Occupation by Angela France. Ragged Raven Poetry, 2009 ISBN: ISBN 978 0 9552552 6 7: £7
In Occupation, Angela France creates a rich parallel world peopled by extraordinary individuals. The collection is threaded with magical references to mystical hares, witches, monsters under the bed and even 'The God of Lost Letters.'
At the heart of the collection are marvelous women who are at odds with a pedestrian society. In 'Preparations for a working da', the narrator instructs herself to “select a round stone to keep in your mouth/to trap words of flight”. Flight becomes a recurrent theme throughout the poems. It symbolises an escape from a dull world. I particularly enjoyed ‘Rejecting Gravity’ where the poet uses enjambment to successfully ape the motion and sheer joy of flying: “My first thoughtless soar ended in daylight on the car park roof”. Humour is used well throughout the poems suggesting the narrator's thrill at consciously breaking social taboos.

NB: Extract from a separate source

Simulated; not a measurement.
{"material": "amorphous Ge₈Sb₂Te₁₁", "nominal_atomic_percent": {"Ge": 38.1, "Sb": 9.52, "Te": 52.38}, "how_its_cells_were_made": "A learned potential (a NEP) cooled 6 melts of about 102 atoms (starting temperature 1200 K) at 0.7 to 6.3 K/ps, under 0.3 GPa, and another, PET-MAD, annealed them. VASP, in r²SCAN+rVV10 without spin, then relaxed each glass's atoms and volume at 0 K. The melts were cooled under a load, which was chosen to bring six trial glasses near their measured densities. So fast a quench leaves more disorder than a real glass has, and the composition may really crystallise or unmix.", "cell": "Number 2 of 6. One cell's values scatter about the glass's.", "atoms_in_the_cell": {"Ge": 39, "Sb": 10, "Te": 53}, "structure": {"method": "A learned potential's quench, last relaxed in r²SCAN+rVV10 by our DFT code.", "cubic_cell_side_angstrom": 14.723, "positions_angstrom": {"Ge": [[7.4, 10.33, 9.67], [6.26, 12.33, 7.58], [3.19, 2.24, 13.09], [12.37, 14.05, 8.85], [2.76, 2.85, 5.14], [5.46, 10.79, 5.36], [11.59, 10.39, 0.8], [6.45, 14.52, 13.89], [8.78, 4.6, 12.04], [8.77, 13.38, 0.79], [10.26, 2.33, 0.41], [3.46, 3.28, 1.13], [14.04, 7.57, 5.93], [14.1, 10.89, 8.48], [8.04, 7.68, 4.74], [6.26, 14.29, 3.99], [1.19, 10.63, 10.66], [12.08, 13.87, 5.13], [6.48, 6.09, 0.52], [1.72, 0.36, 2.13], [6.78, 6.02, 6.21], [8.11, 2.94, 1.41], [5.37, 10.78, 1.79], [11.97, 7.8, 4.34], [2.92, 7.68, 7.35], [7.63, 9.41, 0.34], [11.67, 2.89, 7.46], [14.57, 2.0, 9.11], [3.79, 14.18, 3.33], [13.74, 4.27, 8.1], [7.03, 12.52, 12.38], [3.57, 9.14, 0.28], [2.74, 5.65, 0.57], [9.02, 3.91, 8.41], [12.53, 14.19, 0.93], [3.65, 10.86, 9.95], [2.51, 4.2, 9.51], [10.42, 6.7, 0.51], [10.38, 11.43, 7.88]], "Sb": [[9.91, 3.43, 4.64], [0.59, 11.6, 0.82], [14.23, 7.69, 0.61], [9.7, 7.55, 8.53], [5.6, 1.83, 9.84], [13.95, 1.14, 13.42], [13.9, 6.18, 10.11], [0.3, 14.15, 8.2], [4.11, 6.04, 5.54], [13.8, 3.47, 0.49]], "Te": [[9.1, 11.23, 13.59], [0.84, 2.67, 11.5], [12.52, 11.15, 6.13], [12.01, 8.29, 13.56], [10.84, 5.34, 10.24], [4.18, 3.71, 7.38], [12.02, 11.79, 10.17], [1.08, 2.91, 2.51], [7.21, 6.07, 8.86], [12.76, 6.0, 2.45], [9.54, 9.21, 10.81], [0.44, 5.19, 6.11], [4.4, 6.88, 13.63], [14.48, 13.62, 2.99], [6.49, 3.54, 14.2], [1.65, 14.63, 14.23], [10.25, 14.18, 7.23], [1.33, 9.28, 6.02], [5.55, 8.4, 3.9], [0.8, 13.31, 10.93], [2.05, 6.91, 9.75], [7.36, 3.42, 6.06], [13.0, 8.27, 8.36], [3.94, 13.06, 8.6], [11.07, 4.23, 13.55], [2.25, 7.63, 2.24], [3.31, 11.56, 3.6], [6.68, 0.05, 6.5], [1.43, 9.6, 13.31], [2.74, 0.23, 5.62], [10.24, 0.12, 13.73], [4.91, 3.17, 3.41], [8.34, 2.15, 10.47], [5.44, 10.42, 11.96], [13.47, 1.44, 5.93], [7.31, 11.89, 3.6], [8.36, 0.84, 2.98], [8.02, 13.0, 9.95], [4.54, 0.12, 11.9], [4.62, 13.07, 0.48], [11.92, 2.05, 2.41], [13.15, 12.09, 13.83], [8.38, 9.56, 6.63], [10.84, 12.67, 2.43], [8.6, 5.14, 2.72], [4.86, 9.15, 8.29], [12.06, 1.68, 10.05], [0.75, 5.44, 13.58], [8.13, 7.22, 13.44], [10.82, 5.84, 5.97], [4.63, 4.16, 11.25], [13.69, 9.88, 2.53], [9.55, 8.97, 2.2]]}}, "density": {"method": "The volume that VASP's r²SCAN+rVV10 gave after the learned potential's quench.", "known_error": "It was about 4% under the measured density in 32 chalcogenide glasses and films.", "g_per_cm3": 5.63}, "thermal_conductivity": {"method": "Calculated by the harmonic theory of Allen and Feldman, in r²SCAN+rVV10 without spin, by our plane-wave PAW DFT code. That relaxed the cell's atoms again at its volume, to 0.003 eV/Å, and found its force constants by perturbation theory, at 300 eV and Γ. They were interpolated to 4×4×4 wavevectors. The long-ranged forces of the Born charges are left out in this cell, where the filled and empty levels at that k-point, which may be a defect's, lie within 0.5 eV, and the levels there are smeared by 0.05 eV. A mode's diffusivity sums its couplings to the others by the heat flux, and we gave that sum's delta function a Gaussian's standard deviation of 0.3 meV, which is four spacings of the lower half of the modes. The modes have Bose–Einstein statistics, and the structure is frozen at every temperature. Anharmonicity, the long free paths of sound waves, any electrons' heat and a film's interfaces are left out.", "known_error": "It usually reads low, and it failed its check on changes. For about 35 chalcogenide glasses and films at room temperature, it gave a median of about 0.75 of the measured value, and 0.6 to 1.15 for eight in ten. Most bulk selenides read about 0.7, as did Ge₂Sb₂Te₅, the best-measured film, while one laboratory's films and two Te-rich glasses mostly read high. It followed the changes among bulk Ge–Ga–Se glasses, but among like tellurides it did worse than assuming none. Other temperatures are unchecked, and many such glasses soften or crystallise below 600 K.", "cautions": ["Some of these results are doubtful; see the notes after them."], "at_300_k_w_per_m_k": 0.176, "along_x_y_and_z_at_300_k_w_per_m_k": [0.175, 0.19, 0.161], "by_temperature_w_per_m_k": {"100 K": 0.164, "150 K": 0.171, "200 K": 0.174, "250 K": 0.175, "300 K": 0.176, "400 K": 0.176, "500 K": 0.177, "600 K": 0.177}, "notes_on_the_results": {"cautions": ["In this cell, some interpolated modes away from Γ are imaginary, and are left out."]}}, "notes_on_the_results": {"remarks": ["3 of the 6 melts showed Bragg peaks at first, and ended amorphous only when cooled again, faster."]}, "run_times": ["r²SCAN+rVV10 relaxation, perturbation theory and Allen–Feldman sums in our DFT code (102 atoms): 2,722 s on 16 vCPUs (AMD EPYC)."]}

Inevitably many of these poems end on a grim note. The women must conceal their true identity by becoming “weighted women” to protect themselves from patriarchy which in 'Rejecting Gravity' is manifested in the form of “Pot shots from hunters” and “boys with air -guns.” But I liked the way France hints at the power that lies dormant in such women in her potent lines: “We exchange looks, move on. We know what we could do.”

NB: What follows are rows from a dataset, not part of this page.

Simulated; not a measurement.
{"formula": "TiTaZn4", "space_group": "F-43m", "property": "orbital make-up of the electronic states", "method": {"name": "r²SCAN, with Löwdin's projections of the states", "program": "our DFT code", "known_error": "In our tests on 61 crystals, our DFT code and VASP agreed within 0.05 eV on a centre and 1 point on a share nine times in ten, but another choice of orbitals often changes a share by 10 to 60% of itself, and typically moves a centre by 0.1 eV, or by 0.3 for an early metal's d and 0.7 for a metal's p."}, "notes": ["Our DFT code projects the states on free atoms' orbitals, made orthogonal by Löwdin's method, and our own script averages over energy, so counts and shares are approximate.", "A shell's centre is the mean energy of the middle 80% of its filled states, over all its element's atoms, and its marks are the means around their 10% and 90% points. Its count includes its share of the bonds, so a formally empty shell has one too.", "In our tests against measurement (in arXiv:1505.05245 and arXiv:2007.11150), r²SCAN put the d states of Zn and Cd 1.6 to 3.2 eV too high.", "Energies are from the Fermi level, and states are counted down to −17 eV. A shell may have gaps between its marks, so its centre is a mean and needn't be a level. Weight in a distant band can pull a mark far out, and the centre too.", "Densities of states are of both spins, and are converged to about 5%, except beside narrow peaks and in dips. Those at the Fermi level are averaged over about 0.1 eV, so beside a steep edge they take in its tail.", "The rest of the states lies in shells that aren't named, such as most elements' outer s, or in no orbital, as between the atoms. Most metals' empty p shells aren't projected on, so their neighbours' counts and shares take in part of that weight.", "These states are calculated without spin–orbit coupling, which would split Ta 5d.", "The remaining notes are on the crystal's structure and ground state.", "r²SCAN can give a metal moments that are too large, or that the real one lacks, and can choose the wrong order."], "caution": "The crystal's structure or ground state is in some doubt; see the notes after the results.", "values": {"filled_shells": {"Ti 3d": {"electrons_per_atom": 3.2, "centre_eV": -1.29, "lower_mark_eV": -4.4, "upper_mark_eV": -0.3}, "Ta 5d": {"electrons_per_atom": 4.6, "centre_eV": -1.77, "lower_mark_eV": -5.6, "upper_mark_eV": -0.4}, "Zn 3d": {"electrons_per_atom": 9.9, "centre_eV": -7.58, "lower_mark_eV": -8.3, "upper_mark_eV": -7.0}}, "states_at_the_fermi_level_per_eV_per_atom": 0.5, "mean_states_per_eV_per_atom_in_ranges_from_the_fermi_level": {"−1.5 to 0 eV": 0.68, "−0.3 to 0 eV": 0.39, "0 to 0.3 eV": 0.56, "0 to 1.5 eV": 0.43}, "shares_at_the_fermi_level_percent": {"Ta 5d": 38, "Ti 3d": 33, "Zn 3d": 2, "the rest": 28}, "states_at_the_fermi_level_per_eV_per_atom_of_its_element": {"Ti 3d": 0.98, "Ta 5d": 1.14, "Zn 3d": 0.015}}, "structure": {"cell": {"a": 7.054}, "sites": [["Ti", "4a", 0, 0, 0], ["Ta", "4c", 0.25, 0.25, 0.25], ["Zn", "16e", 0.6249, 0.6249, 0.6249]], "relaxed_in": "r²SCAN", "starting_structure": "a calculated one from the Alexandria database"}, "ground_state": {"method": "r²SCAN", "program": "our DFT code", "energy_above_hull_meV_per_atom": 58, "magnetic_order": "antiferromagnetic"}, "notes_on_the_results": {"notes": ["Within 1.5 eV of the Fermi level the density of states, per eV and atom and averaged over about 0.1 eV, is highest (0.96) at −0.50 eV. It stays above half of that from −2.03 to −0.28 eV, which reaches beyond those 1.5 eV. Within 1.5 eV of the Fermi level it is lowest (0.18) at +1.05 eV.", "The remaining notes are on the crystal's structure and ground state.", "In its magnetic order, a distortion strains the crystal by up to 0.8% and shifts atoms by up to 0.03 Å, which is averaged out in the structure that is given."]}, "run_times": {"this_property": ["Our DFT code, r²SCAN single point with density of states (12 atoms, 9×9×9 k-mesh, 16×16×16 k-mesh for the density of states, spin-polarised): 1.7 min on 16 vCPUs (AMD EPYC)."]}}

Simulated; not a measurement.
{"formula": "SrMnGa2Ge", "space_group": "P4/mmm", "property": "optical response and colour of a metal", "method": {"name": "r²SCAN", "program": "dft", "known_error": "In our tests on 21 metals, its reflectance near 633 nm missed the measured one by 4 percentage points in the median, but by 19 to 28 in copper, TiN and AuAl₂, and in an earlier test by 38 in VN."}, "notes": ["The spectrum is that of independent particles, without local fields or spin–orbit coupling. The free electrons' damping isn't calculated, but taken as 0.1 eV. The transitions between bands are smeared by 0.1 eV, and their lifetimes, which would smooth peaks and dips, are left out.", "A reflectance is a flat surface's at normal incidence, and the colour is that of its mirror reflection in daylight. They and ε are means over polarisations. The film is free-standing and has that mean ε, and the sunlight is AM1.5G. The sphere is far smaller than the wavelength, and a value for a range is a mean over photon energy. The dip is the lowest clear local minimum from 390 to 750 nm, and its place is only rough.", "These are the figures of the magnetic order that is given, and can change much with that order. The plasma energy and colour can be far off if the moments are false.", "The lowest plasmon is taken as the first energy at which ε₁ rises through zero with an ε₂ under 2, or under 5 if that zero is sharp. The strongest peak of energy loss can lie far higher. Over 8 eV ε₁ often grazes zero, so the plasmon can be many eV wide, and another zero could have counted. Its energy hasn't been tested against measurement.", "The remaining notes are on the crystal's structure and ground state.", "r²SCAN can give a metal moments that are too large, or that the real one lacks, and can choose the wrong order."], "structure": {"cell": {"a": 4.728, "c": 4.701}, "sites": [["Sr", "1a", 0, 0, 0], ["Mn", "1d", 0.5, 0.5, 0.5], ["Ga", "2e", 0, 0.5, 0.5], ["Ge", "1c", 0.5, 0.5, 0]], "relaxed_in": "r²SCAN", "starting_structure": "a calculated one from the Alexandria database"}, "values": {"unscreened_plasma_energy_of_free_electrons_eV": 3.09, "least_unscreened_plasma_energy_over_polarisations_eV": 2.77, "polarisation_of_plasmon_and_onset": "along c", "lowest_plasmon_eV": 13.25, "interband_onset_eV": null, "reflectance_percent": {"450 nm": 50, "550 nm": 48, "633 nm": 51, "650 nm": 51}, "permittivity_at_633_nm": {"ε1": 5.4, "ε2": 21}, "dip_in_reflectance": {"wavelength_nm": 530, "reflectance_percent": 48}, "interband_ε2": {"0.5 eV": 22, "0.75 eV": 21, "1 eV": 19, "1.25 eV": 20, "1.5 eV": 19, "2 eV": 21, "3 eV": 17, "5 eV": 6.1}, "colour_CIELAB": {"L*": 76, "a*": 3, "b*": -1, "C*": 3}, "sunlight_absorbed_by_an_opaque_piece_percent": 49, "daylight_through_a_10_nm_film_percent": 24, "width_of_hyperbolic_range_eV": 0.0, "absorption_of_a_small_sphere_in_water_um2_per_um3": {"400 to 700 nm": 13, "700 to 1350 nm": 4.8}, "mean_interband_ε2_from_800_to_2500_nm": 20}, "ground_state": {"method": "r²SCAN", "program": "dft", "energy_above_hull_meV_per_atom": 197, "magnetic_order": "antiferromagnetic"}, "notes_on_the_results": {"notes": ["The free electrons' plasma energy is 3.09 eV (2.8 across c and 3.6 along c). The plasmon is given for light polarised along c, where the crystal conducts best. That polarisation's ε₁ first rises through zero at 0.73 eV, but with an ε₂ of 25 that is too damped to count as a plasmon. The lowest zero that is sharp, or has little loss, is the plasmon at 13.25 eV.", "Up to 8 eV, the mean ε₂ of the transitions between bands has a local peak of 23 at 1.7 eV. For light polarised along c, the ε₂ of the transitions between bands is already over 1 at 0.3 eV, the lowest energy that is looked at, so no onset is given. A clear window, in which it stays under 1 just above the plasmon, is looked for only where the plasmon lies under 5 eV.", "The absorption of a small sphere of it in water has no strong, clear peak between 0.5 and 5 eV, but rises to 87 μm² per μm³ by 5 eV. The sphere's plasmon needs ε₁ near −3.5 and a small ε₂.", "From 0.61 eV to 0.72 eV, ε₁ is negative for one polarisation and positive for another. But to count as hyperbolic it has to be larger in size than ε₂ in both, and no such range is 0.05 eV wide. Within that stretch it comes nearest at 0.68 eV, where ε is 3.0 + 24i across c and −3.8 + 25i along c."]}, "run_times": {"this_property": ["r²SCAN single point with independent-particle optics (10 atoms, 432 k-points, 147 bands, k·p interpolation between the k-points, spin-polarised): 82 s on 16 vCPUs (Intel Xeon)."]}}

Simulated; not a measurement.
{"formula": "Mg4TeSe3", "space_group": "R3m", "property": "point defect", "of": {"defect": "Te vacancy"}, "method": {"name": "HSE06 supercell at one k-point, with the atoms held where r²SCAN+rVV10 left them after a search in PBEsol, and corrected for its size", "program": "VASP 6.6.1, with our DFT code for the band gap and the permittivities, and pydefect 0.10.1 for the correction", "known_error": "Seven anion vacancies' levels were 0.5 eV from measured ones on average."}, "notes": ["Charges from +2 to −2 were calculated, in a supercell of 56 atoms whose images lie 11.3 Å apart. There, at one mean-value k-point, away from Γ, VASP relaxed 14 defect structures with PBEsol, and then, with r²SCAN+rVV10, the best at each charge that the defect held. A relaxation stops, often at its first step in the second functional, once it is predicted to gain under 4 meV more in the first or 8 meV in the second, and that gain is counted. One that runs out of steps may have up to 50 meV left. The size correction (after Kumagai and Oba) uses a static permittivity of 6.9.", "The remaining notes are on the crystal's structure and ground state.", "The gap in r²SCAN+rVV10 is typically 20 to 30% too narrow, by our tests.", "With spin–orbit coupling a gap in r²SCAN+rVV10 is usually too narrow, so it needn't be nearer the real one than the gap without."], "caution": "Some of these results are doubtful; see the notes after them.", "values": {"host_band_gap_eV": 2.46, "stable_charges": [2, 0], "further_charges_may_be_stable": true, "transition_levels": [{"charges": "+2/0", "above_valence_band_eV": 0.93, "below_conduction_band_eV": 1.53}]}, "structure": {"cell": {"a": 4.278, "c": 42.023}, "sites": [["Mg", "3a", 0, 0, 0], ["Mg", "3a", 0, 0, 0.2403], ["Mg", "3a", 0, 0, 0.4936], ["Mg", "3a", 0, 0, 0.7467], ["Te", "3a", 0, 0, 0.3065], ["Se", "3a", 0, 0, 0.0611], ["Se", "3a", 0, 0, 0.5547], ["Se", "3a", 0, 0, 0.8078]], "relaxed_in": "r²SCAN+rVV10", "starting_structure": "a calculated one, made by putting other elements into a structure from the Materials Project or the Crystallography Open Database and relaxing it with the learned potential PET-OMat"}, "ground_state": {"method": "r²SCAN+rVV10", "program": "our DFT code", "energy_above_hull_meV_per_atom": 37, "magnetic_order": "none"}, "notes_on_the_results": {"notes": ["VASP then ran HSE06 on four of the defect's structures and on the perfect cell, with the atoms held. Those are the states that were stable in r²SCAN or might become so, and the hybrid hasn't tested any other charge. The valence-band top is the perfect cell's highest level, moved by r²SCAN's step from its k-point to the true top, and the gap of 2.5 eV is HSE06's by our DFT code. These values leave out spin–orbit coupling, which narrows the ground state's gap by 0.27 eV.", "As the Fermi level rises through the gap, the defect's charge goes from +2 to 0. (+2/0) lies 0.93 eV above the valence-band top and 1.53 eV below the conduction-band bottom. It takes more than one electron at once, but there the charge +1 lies 0.07 eV higher, so near that a negative U isn't shown. No negative state was found to be stable in the gap (though the crossing (0/−1) lies only 0.14 eV inside the conduction band).", "Counting from the valence-band top, the study from r²SCAN+rVV10's energies, in the same gap, has (+2/+1) at 0.79 eV; (+1/0) at 0.86 eV.", "At a charge of +2, its 4 nearest Mg (at first 2.72 to 2.78 Å away) move about 0.55 Å outwards. At a charge of 0, its 4 nearest Mg (at first 2.72 to 2.78 Å away) move by up to 0.2 Å outwards and 0.5 Å inwards.", "HSE06 often makes so wide a gap too narrow, by a few tenths of an eV or, in the widest, by over 2 eV, so levels may lie further from one edge or both than is given, and one just inside the true gap may be missed."]}, "run_times": {"this_property": ["Our DFT code, r²SCAN single point, 2 runs (8 atoms): 5 s (49 k-points) and 6 s (196 k-points) on 4 vCPUs (AMD EPYC 9R45).", "Our DFT code, r²SCAN single point with band energies, 3 runs (8 atoms): from 6 s (49 k-points, bands at 8 k-points) to 15 s (49 k-points, bands at 41 k-points) on 4 vCPUs, summing to 30 s.", "Our DFT code, HSE06 single point with band energies (8 atoms, 49 k-points, bands at 1 k-point): 48 s on 16 vCPUs (Intel Xeon).", "Our DFT code, r²SCAN DFPT Γ-point phonons, permittivity and Born charges with their ground state (8 atoms, 100 k-points, further k-points of its own for the field's response): 5 s on one H100 GPU.", "pydefect, finite-size charge corrections, 17 runs: 2 to 4 s each on 4 vCPUs, summing to 43 s.", "Its runs, timed or not, include those on the perfect crystal, and the semilocal search for the defect's structures."]}}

Other works are portraits of characters that although not directly linked to a fantastic world are nevertheless on the periphery of ordinary life. These individuals frequently have occupations that deal with death (grave diggers, morticians, funeral florists) and it is this I think that causes them to seem marginalised. Through skillful use of monologue, these characters are revealed as possessing an understanding of humanity, born of their occupations. They have too profound a sense of vocation. Far from being depressing such poems reassure the reader that at times of absolute vulnerability, we will be treated with great dignity. Thus the mortician administers to corpses' hands with the care of a beautician and a sexton tending a graveyard adjacent to a converted chapel “re-buries fragments quietly, with a nod at prayer;”.
There are also darker characters in the collection. In the poems ‘Quatrophobia’ and ‘Victor Knows the Danger of Words’ France presents two men with serious personality disorders. Her use of an everyday tone to detail the rigid regimens of their lives coupled with a proliferation of verbs to emphasise how exhausting such compulsions can be, “He checks for gaps in the rows, phones out for replacements”, “Victor unplugs the radio, muffles it with bubble wrap and gaffa tape” successfully help the reader understand what it is like to be driven by such obsessive imperatives.
The level of specialist detail shown by France throughout the collection particularly in 'Learning to Play the Violin by Holding a Bow' and 'The Hangman Speaks of Art' is impressive and suggests to me that she researches in depth the particulars of her subject matter before embarking on the work.